Setting a budget while planning college applications is important—find out why.

If you’re a senior and haven’t sent out any college applications yet, you might want to start thinking about it. And step one should be figuring out your budget. If you’re not a senior, feel free to keep reading—this might not be applicable this year, but it will be helpful in the next few years.

What are you budgeting for?student working on computer

Getting into college is more than sending out applications. There are tests, prep programs, books, campus visits, essays, interviews, and transcripts. Not only are there a lot of things to get organized, but they all also have costs associated with them.

Test prep.

Most schools are going to require the ACT or SAT. Both have plenty of books to help you study and get the best results. Those test books cost about $20 to $30 each. If you’re applying to a variety of schools you might need to take both, meaning a minimum of $40 in books.

There are also online and in-person test programs that will get you ready for the tests. These can range anywhere from $40 for an online program to $6,500. Obviously, there is a huge difference in price. Read about each program, figure out how it fits your style of learning, and make the decision based on what your needs and what your budget are.

Tests.

The ACT and the SAT are the two tests that colleges recognize. Most schools will accept either test and there is a movement to make them optional. Both exams are similar, although more time is allowed per section on the SAT and the ACT has a science section. The ACT is $65 if you choose not to take the essay portion, $85 with the essay. While the SAT is $52 for the exam without the essay and $68 for the essay. The essay will help you stand out but isn’t required.

Choosing which test you take shouldn’t be based only on price. If you want to go into science, engineering, or math; take the ACT as it has slightly more content on those subjects. If you plan on going into English, writing, or something similar; the essay will help you stand out.

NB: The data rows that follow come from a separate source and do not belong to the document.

strained cells' levels (r2SCAN, without spin-orbit coupling) gives SnCu2Tl2S4 [Ibam] an electrons' deformation potential of 1.7 eV.
strained cells' levels (r2SCAN, without spin-orbit coupling) gives BeGeN2 [Pna21] a holes' deformation potential of 2.6 eV.
r2SCAN0 gives beta-gallia [C2/m] a formation energy of -2.15 eV/atom. As measured, it has a formation enthalpy of -1089.1 kJ/mol (monoclinic, 298 K).
r2SCAN predicts that Y3InN2 [P63/mmc] (remark: without scattering by electrons; metallic, and in good metals electrons carry most of the heat; the lattice part leaves out scattering by electrons, so may be too high) has an electronic thermal conductivity by Wiedemann Franz at 300 K (PBEsol) of 27.00 W/(m K), a lattice thermal conductivity along a at 300 K by the Boltzmann equation in r2SCAN of 5.98 W/(m K), a lattice thermal conductivity along b at 300 K by the Boltzmann equation in r2SCAN of 5.98 W/(m K), a lattice thermal conductivity along c at 300 K by the Boltzmann equation in r2SCAN of 3.23 W/(m K), a mean lattice thermal conductivity with one isotope of each element at 300 K by the Boltzmann equation in r2SCAN of 5.07 W/(m K) and a lattice thermal conductivity in its best direction at 300 K by the Boltzmann equation in r2SCAN of 5.98 W/(m K).
r2SCAN gives the (10-11) surface of HfSn2 [P6222] a work function of 4.31 eV.
G0W0 from r2SCAN predicts that CoTcSi4 [I4/mcm] (start: r²SCAN) has a quasiparticle weight Z at the Fermi level by G0W0 from r2SCAN of 0.70, a narrowing of the bands at the Fermi level by G0W0 from r2SCAN of 11 % and an occupied bandwidth by G0W0 from r2SCAN of 14.02 eV.
revTPSS gives Al4CoSr [Pmma] a formation energy of -0.34 eV/atom.
Boltzmann equation in r2SCAN predicts that rosiaite-type calcium metaantimonate has a share of the lattice thermal conductivity that is tunnelling between modes at 300 K by the Boltzmann equation in r2SCAN of 1.72 %, a ratio of the best direction's lattice thermal conductivity to the worst's at 300 K by the Boltzmann equation in r2SCAN of 2.56, a lattice thermal conductivity in its worst direction at 300 K by the Boltzmann equation in r2SCAN of 6.28 W/(m K), a mean width of the phonons, as a share of their frequency, at 300 K by the Boltzmann equation in r2SCAN of 0.85 % and a mean lattice thermal conductivity in r2SCAN at 300 K of 12.8 W/(m K).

DFT results

compound  symmetry  case  method  remark  result
Cs2Hg3Ge2S8  No. 2  electrons in the conduction band  HSE06+SOC  -  S (300 K, doping 1e+18 cm⁻³) -363 uV/K; S (300 K, doping 1e+19 cm⁻³) -178 uV/K; S (300 K, doping 1e+20 cm⁻³) -54 uV/K; S (300 K, doping 1e+21 cm⁻³) -27 uV/K
La6ZnGe2S14  No. 143  p-type carriers  r2SCAN+SOC  -  S (300 K, doping 1e+18 cm⁻³) 532 uV/K; S (300 K, doping 1e+19 cm⁻³) 338 uV/K; S (300 K, doping 1e+20 cm⁻³) 174 uV/K; S (300 K, doping 1e+21 cm⁻³) 76 uV/K
Zn3BeO4  No. 31  electrons in the conduction band  r2SCAN+SOC  -  S (300 K, doping 1e+18 cm⁻³) -338 uV/K; S (300 K, doping 1e+19 cm⁻³) -155 uV/K; S (300 K, doping 1e+20 cm⁻³) -43 uV/K
Zr2N2Se  P63/mmc  holes  r2SCAN+SOC  The undoped crystal's own electrons and holes change the coefficient by 10 μV/K or more up to 10¹⁸ per cm³ at 600 K and up to 10¹⁹ at 900 K, and the second set's often at heavier doping and lower temperature too. Those values hang on the gap, and on giving electrons and holes the same relaxation time. r2SCAN usually makes a gap too narrow. HSE06 gives these bands a gap of 1.13 eV  S (300 K, doping 1e+18 cm⁻³) 411 uV/K; S (300 K, doping 1e+19 cm⁻³) 224 uV/K; S (300 K, doping 1e+20 cm⁻³) 98 uV/K; S (300 K, doping 1e+21 cm⁻³) 38 uV/K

Both tests offer fee exemptions for students who can’t afford to take the exams. If you think you qualify, it’s worth the time to look into what it takes to get the fee exemption.

A lot of people also take the exams more than once, hoping to get a feel for it and then addressing their weaknesses on subsequent attempts, paying each time. This can be avoided by taking practice exams that are often found in prep books and online. Use the cheaper resources before you spend money on unnecessary retakes.

Campus visits.

The campus visit is a time-honored tradition when looking at colleges. The key to saving is planning. Most schools are rather flexible in their scheduling visits, so as long as you’re not planning on visiting during a break, you should be fine when you go.

Another tip is to plan the trip in order—make a loop. Schedule your visits so that you won’t have to backtrack. You can also plan more touristy stuff on weekends along the route.

If you need to fly to a visit, plan on doing something similar, but more condensed. A lot of schools offer prospective students the chance to stay the night in the dorms. If you’ve flown in and plan to see more than one school, all dorms are basically the same. Try to go to more than one school a day.

Transcripts.

Every high school is going to be different. Some maintain their own records and send out transcripts to any school you request for free. Others use a third party to send out records and there might be a small fee to send transcripts. It won’t be more than a few dollars each, but it’s still something to think about.

Applications.

Finally, the most important part: the actual applications. For the most part, every college application is the same. They’re going to have you fill out some basic information, maybe answer a few short questions, and then an essay. The fee to apply averages $50 per school.

As college admissions get more competitive, there are services out there to help write the perfect essay. This can cost anywhere from $35 an hour to thousands of dollars. You could also ask your English teacher to help, or someone else in the school depending on the subject matter.